Where does the word "energy" occur in the entries below? Copy every line that has it.

Stored data
▬▬▬▬▬▬▬▬▬▬

DFT results

formula; space group; case; theory; result; measured
Mo₃Nb₂Ta; P4/mmm, No. 123; at the lattice parameters of TaW₂Mo₃; GGA-PBEsol; (ρλ)_c 7.079 10⁻¹⁶ Ω m²; -
CdZn₃STe₃; Cm, No. 8; -; Stillinger-Weber (force field); "polycrystalline shear modulus in the Voigt-Reuss-Hill approximation 26.33 GPa; Young's modulus (Voigt–Reuss–Hill average) 69.54 GPa; ω_max(Γ) of the simulation cell 412.3 cm-1; mixing enthalpy with respect to I4̄2m Zn₄STe₃ and I4̄2m Cd₄STe₃ 7.176 meV per atom; Hill-averaged Poisson ratio 0.321; vL (polycrystal) 4.260 km/s"; -
AlGaN₂; Pmc2₁, No. 26; (001) in-plane biaxial strain of -2%; r²SCAN; "energy relative to the unstrained structure 13.54 meV per atom; average in-plane normal stress (+ tensile, − compressive) -10.05 GPa"; -
Al2NP; Pmc21; at 12 GPa; r²SCAN; "lowest Γ-point phonon frequency excluding acoustic modes (imaginary reported as negative) 131.6 cm-1; average κL at 300 K 68.45 W/(m·K); mean κ_lat of the monoisotopic crystal at T = 300 K 68.47 W/(m·K)"; -
Pb₂SSe; C2/m, No. 12; (001) plane strained biaxially by -3%, remaining dimensions unchanged; PET-OMAD-S (machine-learned potential); lowest Γ-point phonon frequency excluding acoustic modes (imaginary reported as negative) 46.25 cm-1; -
orthorhombic MgSiN2; Pna21; -; HSE; calculated Eg 5.53 eV; band gap 5.6 eV (wurtzite-type superstructure, orthorhombic, powder, X-ray absorption and emission spectroscopy)
I4BrF3; Imm2; -; PET-MAD-S 1.6+D3(BJ) (machine-learned potential); cell volume per atom 30.5 Å3/atom; -
ZnCsSbBr₆; P312, No. 149; -; r²SCAN; cell volume per atom 39.3 Å3/atom; -
Ag₃Zr; P6₃/mmc, No. 194; -; GGA-PBEsol; formation energy per atom 0.00 eV atom⁻¹; -
HP1-SiS2; P21/c; +0.8% uniaxial strain along [010]; HSE06+D3; calculated direct band gap 4.556 eV; -
RuIrCaGe₂; I4̄m2, No. 119; -; HISS; lowest Γ-point phonon frequency excluding acoustic modes (imaginary reported as negative) 141.0 cm-1; -
MoP2; C2/m; -; r²SCAN; "electron-phonon interaction constant lambda 0.332; electron mean free path (EMFP) at 300 K 6.595 nm"; -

▬▬▬▬▬▬▬▬▬▬

* TASK RESULT *
AlGaN₂; Pmc2₁, No. 26; (001) in-plane biaxial strain of -2%; r²SCAN; "energy relative to the unstrained structure 13.54 meV per atom; average in-plane normal stress (+ tensile, − compressive) -10.05 GPa"; -
Ag₃Zr; P6₃/mmc, No. 194; -; GGA-PBEsol; formation energy per atom 0.00 eV atom⁻¹; -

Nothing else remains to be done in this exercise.